_Action item_
Using the text on the code for RAM cadres, answer these short questions.
(a) To what does the code require absolute loyalty?
(b) Which ability is described as very important in time of revolution?
(c) Where does the fifth rule for the safekeeping of secrets say that no secret matters are to be recorded?

_Passage provided_

There was a strict code for RAM cadres.

Code of Cadres

  1. Absolute loyalty to the movement and its leadership.

  2. High revolutionary spirit.

  3. Constant advanced training in Revolutionary Black Internationalism.

  4. Strict observation of movement discipline.

  5. Direct connection with the masses.

  6. Strict observance of the rules of the safekeeping of secrets.

  7. Ability to work independently (very important in time of revolution).

  8. Willingness to work. Unselfishness.

Rules for the Safekeeping of Secrets

  1. Making absolutely no mention of secrets, which should not be mentioned.

  2. Making no attempt to find out secrets that should not be known.

  3. Taking definitely no look at the secrets, which should not be looked at.

  4. Mentioning absolutely no secrets in private correspondence.

  5. Recording no secret matters in private notebooks.

  6. Discussing no secrets in places not advantageous to security.

  7. Keeping a careful custody of classified documents carried on a tour and making sure that they will not be lost.

_Material supplied_
Calculated properties

| Crystal | Space group | System | Theory | Remark | Result | measured |
|---|---|---|---|---|---|---|
| Ir4N | Pm-3m, #221 | - | GGA-PBEsol | without LO-TO splitting | maximum zone-center phonon frequency (no LO-TO splitting) 252 cm^-1 | - |
| V8CrMo3 | C2/m | +1.5% biaxial strain in the (100) plane | GGA-PBEsol | - | volume per atom 13.5 A^3/atom | - |
| O6RuSrTe | P312, #149 | - | r2SCAN meta-GGA | - | volume per atom 14.2 A^3/atom | - |
| CdHgSe3TeZn2 | Pm, #6 | - | SevenNet-0 (machine-learned potential) | - | ΔH_f -0.49 eV atom⁻¹ | - |
| Al3N4Sc | R3m, #160 | -1.5% biaxial strain in the (11-20) plane | GGA-PBEsol | - | computed bandgap 2.90 eV | - |
| hexagonal NNi3 | - | +3% biaxial strain in the (10-10) plane | HSE06 hybrid DFT | - | volume per atom 9.9 A^3/atom | - |
| WV2CN2 | I4/mmm | - | PET-OMat-S (machine-learned potential) | - | volume per atom 9.5 A^3/atom | - |
| TiNb4 | C2/m | - | r2SCAN+rVV10 | - | computed bandgap 0.00 eV | - |
| Cu2InLuNi2 | P-4m2, #115 | - | GGA-PBEsol | - | volume per atom 14.2 A^3/atom | - |
| MnRu | P4/mmm, #123 | - | GGA-PBEsol | - | volume per atom 12.2 A^3/atom | - |
| C2H14F4O5SeZr | P-1, #2 | - | HSE06+D3(BJ) | doubtful | directionally averaged hole effective mass (harmonic mean) 7.546 m0 | - |
| BrClO8Sb4Sc2 | I4/mmm, #139 | - | rSCAN | - | ΔH_f -2.18 eV atom⁻¹ | - |
| LuMgSn2 | P4/nmm | - | GGA-PBEsol | without LO-TO splitting | maximum zone-center phonon frequency (no LO-TO splitting) 270 cm^-1 | - |
| GaLiPtZr | F-43m, #216 | - | HSE06 hybrid DFT | doubtful: two programs disagree under PBEsol | 589 nm extinction coefficient 0.001 | - |
| HfSTe | P21/m | - | optB88-vdW | - | density of states within about 0.2 eV of the Fermi energy 0.093 states/eV per atom | - |
| hexagonal diamond Si | - | - | SCC-DFTB (tight binding) | - | computed bandgap 1.26 eV | band gap 1.2 eV (4-layer polytype, optical transmission) |
| LiLuSn2 | P4/nmm, #129 | - | WC | - | ΔH_f -0.46 eV atom⁻¹ | - |
| OVZr3 | Cmcm, #63 | spins ferromagnetic | HSE06 hybrid DFT | - | computed bandgap 0.00 eV | - |
| BiBr6InNa2 | R3, #146 | - | r2SCAN meta-GGA | - | Debye temperature from elastic constants 117.5 K | - |
| SSn | P63mc, #186 | at 1.5 GPa | PET-MAD-S 1.6 (machine-learned potential) | - | volume per atom 29.0 A^3/atom | SSn (Pnma) at ambient pressure: volume 24.54 Å³/atom (diffraction) |
| Pd5SiV | P4/mmm, #123 | - | PET-OMat-S (machine-learned potential) | - | K_0 171 GPa | - |
| FeNb2S6 | Cm | +0.8% uniaxial strain along [010] | DFT-LDA | doubtful | directionally averaged hole effective mass (harmonic mean) 1.953 m0 | - |
| C5H13Cl3N2Zn | P21, #4 | at 2 GPa | HSE06+D3 | - | unit-cell edge length a 6.558 Å; cell length b 7.818 Å; lattice parameter c 9.454 Å; calculated density 1.931 g cm⁻³; avg. NN distance r_NN 1.248 Å; smallest first-neighbour distance of nitrogen 1.022 Å | C5H13Cl3N2Zn (P21): a = 7.038, b = 8.117, c = 9.754 Å (293 K, X-ray diffraction, on the paper's own axes) |
| CaInLaLi | P42/mmc, #131 | - | GGA-PBEsol | - | density of states within about 0.4 eV of the Fermi energy 0.791 states/eV per atom; energy relative to the ordered F-43m structure 22.48 meV atom⁻¹ | - |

_Completed task_
(a) The movement and its leadership.
(b) The ability to work independently.
(c) In private notebooks.